However, the status presented by Sutherland is subjected to criticism by some scholars who argue that Sutherlands definitions of an activist judge only include legal interpretations. In their opinion, a judge may be evaluated as an activist according to the chosen remedy even in situations when their judgments are not as activist. The critics argue that these definitions include only legal interpretation. Under normal circumstances, one is likely to term a judge as an activist judge simply because a judge has made some vital decision that is against ones wish. This reasoning presents a challenge to the whole issue of justice in judgment. It is difficult for any fair judge to make a judgment that suits the interests of conflicting parties in a case. Hence, in all cases, there will be a section of the contesting blocks that will see the judges misusing their power to oppress them.

Conclusion

Generally, the book Judicial Tyranny by Mark Sutherland brings together a provocative exposure of the weaknesses of the U.S. judiciary. It provides a vivid analysis given by respected scholars and renowned legal thinkers that give an informed critique of the judiciary. He uses scholars and legal thinkers who give their intelligent criticism to the judiciary and provide workable solutions to the situation that confronts Americans. The scholar clearly suggests that Americans do not have to be enslaved by the immoral and unjust tendencies of the black-robed deities. The analysis given by the scholar is based on various principles of the rule of law and the Constitutional popular rule. The application of the solutions suggested is practical, as they are founded in the U.S. Constitution. One thing that comes out clearly is that Americans need to come out in unity and fight against the demigods that soil the design of the federal republic of A.S. by making wrong decisions that go against the will of the majority. The book is a classic in design and it is multi-faceted on the issues it covers. From the analysis given about the judicial system in the U.S., it is essential for the court to be held accountable to make it responsible in declaring the true sense of law.

**WHAT THIS TASK INVOLVES**.
List every sentence in the text on the book Judicial Tyranny that contains the abbreviation "U.S.", quoting each in full and in order.

**GIVEN ENTRIES**.

Calculations on Ca1 Mg5 Ni2 O8 (space group I4/mmm) with r2SCAN yield a formation energy of -2.51 eV/atom.

With r2SCAN, we obtain for Co2 Cu3 La1 (space group Cmmm) a formation energy of -0.03 eV/atom.

With r2SCAN, we obtain for SrAgNbO4 (space group Cmc21) a formation energy of -2.46 eV/atom.

With r2SCAN, we obtain for fluorite-type magnesium fluoride (space group Fm-3m) a formation energy of -3.68 eV/atom. In experiments on MgF2 (P42/mnm), the formation enthalpy is -1124 kJ/mol (298 K, fluorine bomb calorimetry).

Calculations on Au3 Ir2 (space group P4/nmm) with r2SCAN yield a formation energy of 0.03 eV/atom.

With r2SCAN, we obtain for Ag1 Ga1 (space group Pnma) (no spin) a formation energy of 0.02 eV/atom.

With r²SCAN+rVV10, we obtain for Ni1 Se6 Sn1 Y2 (space group C2) a formation energy of -1.25 eV/atom.

Calculations on Be4SnS4 (space group I4/m) with r²SCAN+rVV10 yield a formation energy of -0.61 eV/atom.

Calculations on RbNaCoMnSe3 (space group Pccn) with r2SCAN yield a formation energy of -0.99 eV/atom.

Calculations on Cu2 Mg1 Mn3 O8 (space group P4_332) with r²SCAN+U yield a formation energy of -1.80 eV/atom.

Calculations on Al1 N1 Ti1 (space group P3m1) with r2SCAN yield a formation energy of -1.38 eV/atom.

With r2SCAN, we obtain for Cr3 Si1 Sr1 (space group R-3m) a formation energy of -0.07 eV/atom.

With r²SCAN+rVV10, we obtain for In1 Ni3 P5 (space group P2_1) a formation energy of -0.33 eV/atom.

With r²SCAN+rVV10, we obtain for Bi2 O5 Ta1 (space group P-1) a formation energy of -2.09 eV/atom.

With r²SCAN+rVV10, we obtain for AgO (space group P42/mmc) a formation energy of -0.17 eV/atom. As measured, Ag2O2 (P21/c) has a formation enthalpy of -5.8 kcal/mol, or -0.0629 eV/atom (298 K).

With r2SCAN, we obtain for As3 Ba2 Cu1 Mn3 Te1 (space group P4/nmm) a formation energy of -0.94 eV/atom.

Computed values

r2SCAN+U run on orthorhombic TiVO₄ in C222₁, no. 20 finished: effective density of states for holes at T = 300 K = 2.4e+19 cm^-3, spacing between the uppermost valence band and the next one of like spin = 0.07 eV, energy separation between the spin-up and spin-down valence-band maxima = 1.51 eV
DFT (r2SCAN) run on CeCuS2 in P21/c finished: effective density of states for holes at T = 300 K = 2.7e+20 cm^-3, spacing between the uppermost valence band and the next one of like spin = 0.00 eV, energy separation between the spin-up and spin-down valence-band maxima = 0.79 eV
DFT (r2SCAN) run on K2Cu(SeO4)2 in P-1 finished: effective density of states for holes at T = 300 K = 6.2e+20 cm^-3, spacing between the uppermost valence band and the next one of like spin = 0.73 eV, energy separation between the spin-up and spin-down valence-band maxima = 0.58 eV
DFT (r2SCAN) run on monoclinic GdVO₂(SeO₃)₂ in P2₁/m, no. 11 finished: effective density of states for holes at T = 300 K = 4.6e+19 cm^-3, spacing between the uppermost valence band and the next one of like spin = 0.08 eV, energy separation between the spin-up and spin-down valence-band maxima = 0.01 eV
DFT (r2SCAN) run on triclinic GdSc₃(BO₃)₄ in P-1, no. 2 finished: effective density of states for holes at T = 300 K = 9.7e+19 cm^-3, spacing between the uppermost valence band and the next one of like spin = 0.00 eV, energy separation between the spin-up and spin-down valence-band maxima = 0.10 eV
DFT (r2SCAN) run on tetragonal K₃NiO₂ in P4₂/mnm, no. 136 finished: effective density of states for holes at T = 300 K = 2.5e+21 cm^-3, spacing between the uppermost valence band and the next one of like spin = 0.00 eV, energy separation between the spin-up and spin-down valence-band maxima = 0.50 eV
r2SCAN+U run on monoclinic CaVSi₂O₇ in C2, no. 5 finished: effective density of states for holes at T = 300 K = 4e+20 cm^-3, spacing between the uppermost valence band and the next one of like spin = 1.05 eV, energy separation between the spin-up and spin-down valence-band maxima = 1.02 eV
r2SCAN+U run on monoclinic Li₃MnTaO₆ in C2, no. 5 finished: effective density of states for holes at T = 300 K = 1.5e+20 cm^-3, spacing between the uppermost valence band and the next one of like spin = 0.15 eV, energy separation between the spin-up and spin-down valence-band maxima = 0.31 eV
r2SCAN+U run on triclinic Er₂Co(SO₄)₂(TeO₃)₂ in P-1, no. 2 finished: effective density of states for holes at T = 300 K = 6e+20 cm^-3, spacing between the uppermost valence band and the next one of like spin = 0.08 eV, energy separation between the spin-up and spin-down valence-band maxima = 0.03 eV
r2SCAN+rVV10 run on rhombohedral CeAgTeS in R-3m, no. 166 finished: effective density of states for holes at T = 300 K = 1.3e+20 cm^-3, spacing between the uppermost valence band and the next one of like spin = 0.24 eV, energy separation between the spin-up and spin-down valence-band maxima = 0.93 eV
r2SCAN+U run on trigonal K₃LiCr₂Cl₉ in P-3m1, no. 164 finished: effective density of states for holes at T = 300 K = 1.5e+20 cm^-3, spacing between the uppermost valence band and the next one of like spin = 1.47 eV, energy separation between the spin-up and spin-down valence-band maxima = 1.84 eV
DFT (r2SCAN) run on trigonal Mn₃Si₂Se₆ in P-31c, no. 163 finished: effective density of states for holes at T = 300 K = 7.1e+19 cm^-3, spacing between the uppermost valence band and the next one of like spin = 0.00 eV, energy separation between the spin-up and spin-down valence-band maxima = 0.25 eV
r2SCAN+U run on monoclinic NaCeScCl₆ in C2/c, no. 15 finished: effective density of states for holes at T = 300 K = 3.2e+20 cm^-3, spacing between the uppermost valence band and the next one of like spin = 0.00 eV
r2SCAN+U run on CsWH2F8 in P-1 finished: effective density of states for holes at T = 300 K = 5.8e+20 cm^-3
r2SCAN+U run on monoclinic NiV₃(PO₄)₄ in Pm, no. 6 finished: effective density of states for holes at T = 300 K = 1.8e+20 cm^-3, spacing between the uppermost valence band and the next one of like spin = 0.13 eV, energy separation between the spin-up and spin-down valence-band maxima = 1.62 eV
r2SCAN+U run on triclinic CoTa₃(PO₄)₆ in P1, no. 1 finished: effective density of states for holes at T = 300 K = 1.4e+21 cm^-3, spacing between the uppermost valence band and the next one of like spin = 0.00 eV, energy separation between the spin-up and spin-down valence-band maxima = 0.01 eV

{"formula": "Cu1 O4 Pt1", "sg": "P21/c, #14", "xc": "r²SCAN", "computed band gap [eV]": 0.0}
{"formula": "Cl6 Cs1 Sn1 Tm1", "sg": "P312, #149", "xc": "HSE", "remark": "4f levels left out", "computed band gap [eV]": 4.8}
{"formula": "Ba2 Ge1 O2 S2", "sg": "P21/m, #11", "xc": "HSE", "computed band gap [eV]": 4.0}
{"formula": "Na2TbHoS4", "sg": "P2/m", "xc": "HSE", "remark": "4f levels left out", "computed band gap [eV]": 3.2}
{"formula": "C26H30N8O6S2", "sg": "P-1", "xc": "HSE", "computed band gap [eV]": 2.7}
{"formula": "Cl1 N1 O4 S1", "sg": "P21/c, #14", "xc": "HSE", "computed band gap [eV]": 3.4}
{"formula": "Co1 Fr4 O3", "sg": "P-1, #2", "xc": "r2SCAN+U+rVV10", "computed band gap [eV]": 1.2}
{"formula": "Mo3 Nb1 Ta1", "sg": "C2/m, #12", "xc": "r²SCAN", "computed band gap [eV]": 0.0}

First-principles data

Within r2SCAN+rVV10, CdInBr3 in Cmcm is found to have a formation energy per atom of -0.9 eV per atom.
rhombohedral BeSnF4 in R3 was studied in r2SCAN+rVV10, where its formation energy per atom equals -2.9 eV per atom.
Within r²SCAN, MgV2B6 in R-3m is found to have a formation energy per atom of -0.6 eV per atom.
Within r2SCANh, tetragonal Zn26PdO27 in I4/mmm is found to have a formation energy per atom of -1.5 eV per atom.
trigonal Zr2Pd2N in P-3m1 was studied in r²SCAN, where its formation energy per atom equals -1.0 eV per atom.
Within r²SCAN, rhombohedral Zr3C2As2 in R-3m is found to have a formation energy per atom of -0.8 eV per atom.
tetragonal Hf2TaTe2 in I4/mmm was studied in r2SCAN+rVV10, where its formation energy per atom equals -0.6 eV per atom.
tetragonal ZnSiO3 in P4/mbm was studied in r2SCAN+rVV10, where its formation energy per atom equals -2.4 eV per atom. Experiment gives ZnSiO3 (phase not stated) a formation enthalpy of -294.6 kcal/mol (298 K).
trigonal Bi11CmGe12Te36 in P321 was studied in r2SCAN+rVV10, where its formation energy per atom equals -0.2 eV per atom.
Within r2SCAN+rVV10, orthorhombic InGaTiO5 in Pnma is found to have a formation energy per atom of -2.5 eV per atom.
2H-AgAlO2 was studied in r²SCAN, where its formation energy per atom equals -2.2 eV per atom.
In2SbSe2 in P-3m1 was studied in r2SCAN+rVV10, where its formation energy per atom equals -0.5 eV per atom.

First-principles data

When P on Si's site next to P on Si's site in diamond cubic Si (space group Fd-3m) is calculated with DFT-HSE06, the total spin moment for q = +2 is 0 μ_B, the total spin moment for q = +1 is 1 μ_B and the total spin moment for q = 0 is 0 μ_B.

Computed values

compound  symmetry  method  result
chalcopyrite magnesium silicon phosphide  -  PET-OMat-S+D3(BJ) (machine-learned potential)  B0 76 GPa
La1 Rh2 Ti2  I4/mmm  r2SCAN  a-axis lattice constant 4.302 angstrom; lattice constant c 10.77 angstrom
First-principles data

HSE06 predicts that Pb substituting for Ti in D019 Ti3In [P63/mmc] (1 in 18) (remark: doubtful: the average over energy may be far from the value at the Fermi level itself, and can even change the other way) has a mean density of states in a window of roughly ±0.4 eV centred on EF of 0.699 states/eV per atom.

PBEsol predicts that rhombohedral AuBi2As [R3m] has a mean density of states in a window of roughly ±0.4 eV centred on EF of 0.424 states/eV per atom, an arithmetic mean of the Voigt and Reuss shear moduli of 18.83 GPa, a Hill Young's modulus EH of 51.94 GPa, an elastic stiffness c11 of 82.29 GPa, an elastic stiffness c12 of 53.95 GPa and an elastic stiffness c13 of 70.67 GPa.

HSE06 gives Cd on the Zr site (Cd_Zr) in cubic ZrC (1 of 16 replaced) a mean density of states in a window of roughly ±0.4 eV centred on EF of 0.188 states/eV per atom.

r2SCAN predicts that Cl on the O site (Cl_O) in tetragonal La2Y2Ge2O [I4/mmm] (1 of 5 replaced) (remark: doubtful: the average over energy may be far from the value at the Fermi level itself, and can even change the other way) has a mean density of states in a window of roughly ±0.4 eV centred on EF of 0.739 states/eV per atom.

PBEsol gives Sc2Pd2Sn [R-3m] a mean density of states in a window of roughly ±0.4 eV centred on EF of 0.349 states/eV per atom.

r2SCAN gives neutral Sc on the Mg site (Sc_Mg) (site 1 of 3) in tetragonal CaMg5Sc4 [P4/mmm] (40-site supercell) a mean density of states in a window of roughly ±0.4 eV centred on EF of 1.029 states/eV per atom.

HSE06 gives Ni substituting for Pd in ZrPdIn5 [P4/mmm] (25% Ni) a mean density of states in a window of roughly ±0.4 eV centred on EF of 0.390 states/eV per atom.

HSE06 predicts that Hf on the Sc site (Hf_Sc) (site 1 of 4) in tetragonal Sc9ZrIn2 [P4/mmm] (1 of 18 replaced) has a mean density of states in a window of roughly ±0.4 eV centred on EF of 0.960 states/eV per atom.

r2SCAN gives orthorhombic LaFeAl4 [Pmma] a mean density of states in a window of roughly ±0.4 eV centred on EF of 0.563 states/eV per atom.

LDA gives neutral Sn on the W site (Sn_W) in monoclinic W2Sn2S7Se [Cm] (36-site supercell) a mean density of states in a window of roughly ±0.4 eV centred on EF of 0.287 states/eV per atom.

HSE12 gives Li on the Ru site (Li_Ru) in tetragonal Ru2Al3 [I4/mmm] (x_Li = 25%) a mean density of states in a window of roughly ±0.4 eV centred on EF of 0.231 states/eV per atom.

PBEsol gives Pt on the Pd site (Pt_Pd) (next to 3 Ge and 9 Pd) in trigonal Pd25Ge9 [P-3] (1 of 25 replaced) a mean density of states in a window of roughly ±0.4 eV centred on EF of 0.443 states/eV per atom.

BEEF-vdW predicts that N on the C site (N_C) (site 4 of 4) in monoclinic Hf5Ta2C7 [C2/m] (1 of 21 replaced) has a mean density of states in a window of roughly ±0.4 eV centred on EF of 0.228 states/eV per atom.

HSE12s predicts that cubic Mo [Im-3m] has a mean density of states in a window of roughly ±0.4 eV centred on EF of 0.481 states/eV per atom.

HSE03 predicts that Sn on the Nb site (Sn_Nb) in cubic Laves phase NbCr2 (1 of 8 replaced) has a mean density of states in a window of roughly ±0.4 eV centred on EF of 0.623 states/eV per atom.

r2SCAN predicts that Au on the Rh site (Au_Rh) in A15 Nb3Rh (x_Au = 25%) has a mean density of states in a window of roughly ±0.4 eV centred on EF of 0.949 states/eV per atom.

LDA gives neutral Nb on the W site (Nb_W) (next to 2 Nb and 6 Ta) in orthorhombic Ta2NbW3 [Cmmm] (36-site supercell) a mean density of states in a window of roughly ±0.4 eV centred on EF of 0.752 states/eV per atom.

r2SCAN predicts that P substituting for As (next to 4 Ti) in Ba2Ti2Fe2As4O [Fmmm] (1 in 12) has a mean density of states in a window of roughly ±0.4 eV centred on EF of 0.614 states/eV per atom.

r2SCAN predicts that Fe on the Ni site (Fe_Ni) in orthorhombic NiBi [Cmcm] (1 of 12 replaced) has a mean density of states in a window of roughly ±0.4 eV centred on EF of 0.642 states/eV per atom, a spin polarisation near the Fermi level of -9.85 %, a total spin moment per cell of 3.124 μB and a maximum local spin moment of 2.910 μB.

BEEF-vdW predicts that orthorhombic La2AgSi3 [Fmmm] has a mean density of states in a window of roughly ±0.4 eV centred on EF of 0.440 states/eV per atom.

rev-vdW-DF2 predicts that Hf on the Nb site (Hf_Nb) (next to 4 Mo and 4 Rh) in orthorhombic Nb4Mo3Rh [Pmmm] (1 of 16 replaced) has a mean density of states in a window of roughly ±0.4 eV centred on EF of 0.672 states/eV per atom.

vdW-DF3-opt1 gives Mg3Au2Zn4 [C2/m] a mean density of states in a window of roughly ±0.4 eV centred on EF of 0.317 states/eV per atom.

r2SCAN gives hexagonal Ca2Au3Bi [P6/mmm] (remark: doubtful) a mean density of states in a window of roughly ±0.4 eV centred on EF of 0.345 states/eV per atom.

r2SCAN gives a neutral Ca vacancy in CaTi2Ir2 [I4/mmm] (25-atom cell) a mean density of states in a window of roughly ±0.4 eV centred on EF of 0.683 states/eV per atom.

WBe22 in Fd-3m | r2SCAN | magnetic moment: 0.00 μ_B/atom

Calculated properties

With HSE06 on r²SCAN geometries, we obtain for an H atom (of a hydroxyl; nearest O at 0.971 and 2.15 Å; its O has Zn at 2.03 Å (which has 4 O), Zn at 2.11 Å (4 O), Zn at 2.12 Å (4 O)) at interstitial H (charge +1; as a hydroxyl; nearest metals Zn at 2.5 Å, Zn at 2.6 Å, Zn at 2.6 Å, In at 2.7 Å and In at 3.2 Å) in low-density non-crystalline InGaZnO4 (mass density 5.24 g/cm³) (remark: such values missed their lab check, which had only other elements; a learned potential made the glass; includes a lasting rearrangement of the glass) a ²H C_Q of 0.284 MHz and an electric field gradient asymmetry parameter of 0.03.

Calculations on the gas-phase reaction CH2C(OH)CHCO → CH2CCCO + H2O with ωB97M(2)//PBE0-D3(BJ) (remark: the same calculation in ωB97M-V missed its lab check on main-group barriers) yield an Eyring activation enthalpy at 298 K (single step) of 269.2 kJ mol⁻¹.

With r²SCAN+rVV10//rev-vdW-DF2, we obtain for the bond-breaking step that turns adsorbed NH2N into adsorbed NHN plus hydrogen adatom on Hf/N-terminated HfN(100) (remark: not checked against measurements; the program warned about an electronic state) a Δ_rE for separately adsorbed species of -0.68 eV.

With RPBE + dilute-defect thermodynamics, we obtain for the point defect Hf_i in hafnium monosilicide (HfSi) (Pnma, no. 62) (Hf-Hf split interstitial on the Hf site, lowest-energy configuration found) (remark: not checked against measurements) an apparent defect formation energy at 300 °C, stoichiometric composition of 8.93 eV, an apparent defect formation energy at 300 °C, 0.2 at.% excess Hf of 6.93 eV and an apparent defect formation energy at 300 °C, 0.2 at.% excess Si of 10.37 eV.

With transition-state theory on HSE06-D3(BJ)//r²SCAN+rVV10, we obtain for the reaction SiH3CH3(g) → SiH2CH3* + H* (dissociative adsorption) at the two atoms of one dimer (bare Ge and bare Ge) on clean Si(001)-(2×1) capped with a single atomic layer of Ge (surface supercell of 2.36 nm²) (remark: r2SCAN+rVV10 missed its lab check on barriers) a log10 k (s⁻¹) for barrier crossing from the adsorbed state, 800 °C of 9.2 and a log10 k (s⁻¹) for barrier crossing from the adsorbed state, 1000 °C of 9.7.

Calculations on Cu substituting for one Al atom at a depth of 4.0 Å in Al-terminated Al3Ta(110) with rev-vdW-DF2 (remark: this method missed its lab check on pure metals) yield a formation energy of substitutional Cu on the Al site (referenced to the elemental solids) of 0.63 eV.

With DFT-r2SCAN, we obtain for a nearest-neighbor H_i–O_i pair in α-alumina (R-3c, no. 167) (charge +1, atom: O with 1 O at 1.46 Å and 2 Al at 1.86 to 1.99 Å, part of the defect) a net Bader charge on O in the ground state of -0.88 e and a shift in the QTAIM atomic charge of O from its value in the defect-free crystal of 0.79 e.

Calculations on gaseous Si(NH3) (name: amminesilicon) with ωB97M-V without VV10//ωB97X-D3(BJ) (remark: not checked against measurements) yield an average static electronic dipole polarizability of 9.84 Å³.

Calculations on the reaction RuEt(CO)2* + H2 → RuH(CO)2* + C2H6 (with further changes of bonds) on Si(100)-(2×1), with one H on each dimer atom, carrying the product of Si-H* + RuCpEt(CO)2 → Si-RuEt(CO)2* + CpH (supercell area of 1.18 nm²) with optB88-vdW//r²SCAN+rVV10 (remark: not checked against measurements; other bonds change too) yield a ΔE_r for forming the adsorbed products from the non-interacting reactants of -0.82 eV, an energy of the separated products relative to the separated reactants of -0.58 eV and a by-product desorption energy of 0.24 eV.

With r²SCAN on r²SCAN+rVV10 geometries, we obtain for a Si atom (bonded to N and 3 C) of intact adsorbed SiMe3(NMe2) on distorted form of the adsorbate-free c-TaN(100) surface (coverage = 0.65/nm2) (remark: the thin slab distorts; the surface is metastable, as it has a lower form; at best metastable, as a reacted form is lower) a Si Bader charge (ground state) of 2.84 e.

With rev-vdW-DF2, we obtain for an ordered monolayer of the carboxylic acid C9H18O2 (R-COOH → RCOO* + H*, R = octyl, H* on a surface anion) on bare (101) surface of anatase TiO2 (remark: not checked against measurements; a small difference, which magnifies errors; at one density or more, protons moved, so the layer isn't quite the equation's product) a reaction energy per additional molecule as coverage goes from 2.58 to 3.45 nm⁻² (negative if favourable) of -1.8 eV and a reaction energy per additional molecule as coverage goes from 3.45 to 5.17 nm⁻² (negative if favourable) of -1.7 eV.

Calculations on the Si-terminated MoSi2(10-11) slab (hexagonal bulk structure) with SiCl3N(CH3)2 adsorbed with r²SCAN+rVV10//rev-vdW-DF2 (remark: the same calculation in rev-vdW-DF2 missed its lab check) yield an E_ad (negative = bound) of -0.68 eV and a formation energy w.r.t. CH4(g), NH3(g), SiH4(g), HCl(g) and H2(g) of -1.68 eV.

With transition-state theory on HSE06-D3(BJ)//r²SCAN+rVV10, we obtain for bis(ethylcyclopentadienyl)ruthenium adsorbed on a full inhibitor layer of octylphosphonic acid (bound by OctPO3H2 + OH* → PC8H18O3* + H2O; 0.7 per nm²) on methylated amorphous SiO2 with 2.8 Si-CH3/nm² and 1.4 OH/nm² (model of SiOCH) (at a gas pressure of 10 Pa, in a 1.45 nm² simulation cell) (remark: not checked against measurements; one patch of a glass that a learned potential made; the slab may have a lower form; with estimated vibrations) a log10 of the equilibrium fractional coverage of the molecular (non-dissociated) precursor state at 250 °C, ignoring its reactions of -5.5.

Calculations on the dissociation of adsorbed CHCC into adsorbed CH and C2 on Si-terminated C49 TiSi2(021) (lattice parameters a < c < b) with harmonic transition-state theory on RPBE//rev-vdW-DF2 yield a log10(k_f/s⁻¹) at 200 °C of -3.4, a log10(k_f/s⁻¹) at 300 °C of -0.6, a log10(k_f/s⁻¹) at 400 °C of 1.5 and a log10 of the reverse rate coefficient in s⁻¹ per surface site at 300 °C, for unit coverages of the reacting species of 0.0.

Calculations on the I-loss channel forming CH2F⁻ in DEA to gaseous CH2FI with PBE0-D3(BJ)//ωB97X-D3(BJ) (remark: not checked against measurements) yield a thermochemical onset at 0 K of 2.23 eV.

With PBE0-D3(BJ)//ωB97X-D3(BJ), we obtain for the IrCl(CO)3···H pre-reaction complex for gas-phase abstraction leading to Ir(CO)3 + HCl (spin-1/2 state) (remark: not checked against measurements; strong spin-orbit coupling is left out) an enthalpy change from the free reactants at 298 K of -151.1 kJ mol⁻¹.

1. Ru(0001) with 1 ML of H in fcc sites, C atom (in C9H24NO3Si, which has no bond to the surface; bonded to 2 H, N and C) of reacted (3-aminopropyl)triethoxysilane (turned into C9H24NO3Si (with H from the slab, with no bond to the surface)), coverage 0.63 per nm²: r²SCAN on r²SCAN+rVV10 geometries (remark: other products may be lower; the hole is probably overscreened in this small cell) C Bader charge (core-hole state, incl. hole charge) -0.77 e, ΔN_Bader of the adsorbate (core-hole state minus ground state, overestimates charge transfer) 0.35
2. dried a-SiO2 with strained, exposed Si atoms and 1.4 free OH groups per nm², C atom (bonded to 3 H and Si; one of 3 alike) of intact adsorbed SiHMe3, coverage 0.69 per nm²: r²SCAN on r²SCAN+rVV10 geometries (remark: one small patch, and a learned potential made the glass; the surface is metastable, as it has a lower form; at best metastable, as a reacted form is lower) net Bader charge of the carbon atom in the ground state -0.79 e, C Bader charge (core-hole state, incl. hole charge) -1.40 e, ΔN_Bader of the adsorbate (core-hole state minus ground state, overestimates charge transfer) 0.08, full span of initial-state C 1s XPS shifts within the set of like atoms (highest − lowest) 0.37 eV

**ANSWER TO THE EXERCISE**.
- "Generally, the book Judicial Tyranny by Mark Sutherland brings together a provocative exposure of the weaknesses of the U.S. judiciary."
- "The application of the solutions suggested is practical, as they are founded in the U.S. Constitution."
- "From the analysis given about the judicial system in the U.S., it is essential for the court to be held accountable to make it responsible in declaring the true sense of law."